• What you will do: Your answer should consist of all lines in the listing that hold the word "vanadium".

----

Simulation summary

revPBE+D3 run on diiridium trisulfide (space group Pbcn) finished: cell length a = 8.405 angstrom, lattice constant b = 5.981 angstrom, length of lattice vector c = 6.104 angstrom
r²SCANh run on Bi2CdS4 (space group C2/m) finished: cell length a = 13.146 angstrom, lattice constant b = 3.987 angstrom, length of lattice vector c = 14.952 angstrom, crystallographic angle β = 115.64 deg; vs observed: a = 13.12, b = 3.986, c = 14.623 Å (single crystal, 296.2 K, single-crystal X-ray diffraction, on the paper's own axes)
r²SCAN+D3 run on BiVO₂(SeO₃)₂ (space group P2₁/c) finished: cell length a = 6.771 angstrom, lattice constant b = 7.109 angstrom, length of lattice vector c = 27.122 angstrom, crystallographic angle β = 90.39 deg
RPBE run on cubic CsPbCl3 (space group Pm-3m) finished: cell length a = 5.859 angstrom; vs observed: a = 5.605 Å (perovskite, high-temperature form, above 47 C)
AM05 run on L12 LaPd₃ finished: cell length a = 4.147 angstrom; vs observed: a = 4.233 Å (ordered Cu3Au type)
RPBE run on CeIn₃ (space group Pm-3m) finished: cell length a = 4.776 angstrom; vs observed: a = 4.688 Å (powder, 293 K, measured on cooling, X-ray diffraction)
OFR2 run on ZrIrSn (space group P-62c) finished: cell length a = 7.314 angstrom, length of lattice vector c = 7.364 angstrom; vs observed: a = 7.321, c = 7.322 Å (single crystal, single-crystal X-ray diffraction)
r²SCAN-L run on rock-salt niobium(IV) carbide finished: cell length a = 4.486 angstrom; vs observed: a = 4.462 Å (cubic, X-ray diffraction)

Calculated properties

| compound | symmetry | functional | B$_{0}$ [GPa] |
|---|---|---|---|
| Sc$_{2}$S$_{3}$ (scandium(III) sulfide) | Immm, no. 71 | r2SCAN | 64 |
| Au6Sn7Si3P12 | C2 | r2SCAN+rVV10 | 82 |
| V$_{4}$SiC$_{2}$ | Cmcm, no. 63 | r2SCAN | 242 |
| Y$_{3}$CP | C2/m, no. 12 | r2SCAN | 71 |
| TlBaVO$_{4}$ | Pnma, no. 62 | r2SCAN | 53 |
| Si2Te3 | P-31m | r2SCAN+D4 | 29 |
| BaYb$_{3}$O$_{4}$ | R-3m, no. 166 | r2SCAN | 110 |
| LuScAl$_{2}$O$_{6}$ | Pmn2$_{1}$, no. 31 | r2SCAN | 225 |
Computed values

| formula | space group | case | method | remark | energy of substitution [eV] |
|---|---|---|---|---|---|
| vanadium chromium aluminum boride VCr₂AlB₄ | Pmmm, no. 47 | W_{V} defect, sublattice concentration 1/4 | HSE06 | - | 1.7 |
| ordered Cs₀.₅Rb₀.₅NaSe | P4mm, no. 99 | Sr_{Na} defect, sublattice concentration 1/8 | HSE06 | doubtful: it includes the strain energy of another functional's geometry | 0.5 |
| AgGaO2 | Pna21 | Zn substituting for Ga, 1 in 8 | AM05 | doubtful: it includes the strain energy of another functional's geometry | 2.3 |
| NbMo₂Se₂Te₄ | P3m1, no. 156 | Sb_{Te} defect (site 3 of 4), sublattice concentration 1/16 | r2SCAN+rVV10 | - | 1.3 |
| Pt₇Sn intermetallic | Fm3̄m, no. 225 | Pd_{Pt} defect (next to 12 Pt), sublattice concentration 1/28 | HSE06 | - | -0.1 |
| beta-TaNO | - | Cr_{Ta} defect, sublattice concentration 1/8 | r²SCAN | - | 4.9 |
| MgZr6Al | P4/mmm | In substituting for Mg, 1 in 4 | r2SCAN+rVV10 | - | -1.5 |
| LaRh6Si3Sb | P-6m2 | Al substituting for Si, 1 in 9 | PBEsol | - | 0.4 |
| ordered In₀.₂₅Ga₀.₇₅S | R3m, no. 160 | Zn_{Ga} defect (site 1 of 3), sublattice concentration 1/12 | r2SCAN+D3(BJ) | - | 0.9 |
| karrooite (MgTi2O5) | Cmcm | In substituting for Ti, 1 in 12 | PET-OMat-S+D3(BJ) (machine-learned potential) | - | 5.9 |
| CsBe2I5 | C2 | S substituting for I (site 1 of 3), 1 in 20 | r2SCAN+D3(BJ)-ATM | doubtful: it includes the strain energy of another functional's geometry | 1.4 |
| ordered Mg₀.₄Cd₀.₆S₀.₆Se₀.₄ | Cm, no. 8 | N_{S} defect (next to 1 Cd and 3 Mg), sublattice concentration 1/9 | r²SCAN | doubtful | 4.2 |
| α-yttrium dicarbide | - | Mo_{Y} defect, sublattice concentration 1/16 | PET-MAD-S 1.6 (machine-learned potential) | - | 4.0 |
| Au₅Cu₄Al intermetallic | P4/mmm, no. 123 | Pd_{Au} defect (next to 2 Au and 8 Cu), sublattice concentration 1/20 | PET-OMAD-S (machine-learned potential) | - | -0.2 |
| titanium disilicide | C2/c, no. 15 | Nb_{Ti} defect, sublattice concentration 1/10 | MS-PBEl | doubtful: it includes the strain energy of another functional's geometry | 0.4 |
| scandium indium nitride Sc₄InN₃ | P6₃/mmc, no. 194 | Zr_{Sc} defect (3-fold site), sublattice concentration 1/24 | PBEsol | - | 0.3 |
| CdSnGeO4 | Pmc21 | Al substituting for Ge, 1 in 4 | HSE06 | doubtful: it includes the strain energy of another functional's geometry | -3.3 |
| Ag2Bi2O2SSe | P4mm | Te substituting for S, 1 in 4 | rVV10 | - | 0.7 |
| ordered GaAs₀.₇₅Sb₀.₂₅ | Pmm2, no. 25 | Ge_{As} defect (site 1 of 2), sublattice concentration 1/12 | r²SCAN | doubtful | 1.1 |
| barium platinum sulfide Ba₆PtS₅ | C2/m, no. 12 | Cl_{S} defect (site 3 of 3), sublattice concentration 1/15 | PET-OMat-S+D3(BJ) (machine-learned potential) | - | -0.5 |
| tantalum vanadium molybdenum oxide TaV₂MoO₆ | P1, no. 1 | F_{O} defect (site 2 of 2), sublattice concentration 1/18 | PBEsol | doubtful | 1.3 |
| lead tin selenide PbSnSe₂ | R3̄m, no. 166 | Br_{Se} defect (next to 6 Pb), sublattice concentration 1/16 | HSE06 | - | 0.3 |
| Mg5Y3 | Cmmm | Zn substituting for Mg (site 3 of 3), 1 in 20 | r2SCAN+SOC | doubtful: it includes the strain energy of another functional's geometry | -0.4 |
| Ga6Al2As7Sb | Pmm2 | Se substituting for As (site 3 of 4), 1 in 14 | PET-MAD-S 1.6 (machine-learned potential) | - | -0.2 |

----

• Response area:
| vanadium chromium aluminum boride VCr₂AlB₄ | Pmmm, no. 47 | W_{V} defect, sublattice concentration 1/4 | HSE06 | - | 1.7 |
| tantalum vanadium molybdenum oxide TaV₂MoO₆ | P1, no. 1 | F_{O} defect (site 2 of 2), sublattice concentration 1/18 | PBEsol | doubtful | 1.3 |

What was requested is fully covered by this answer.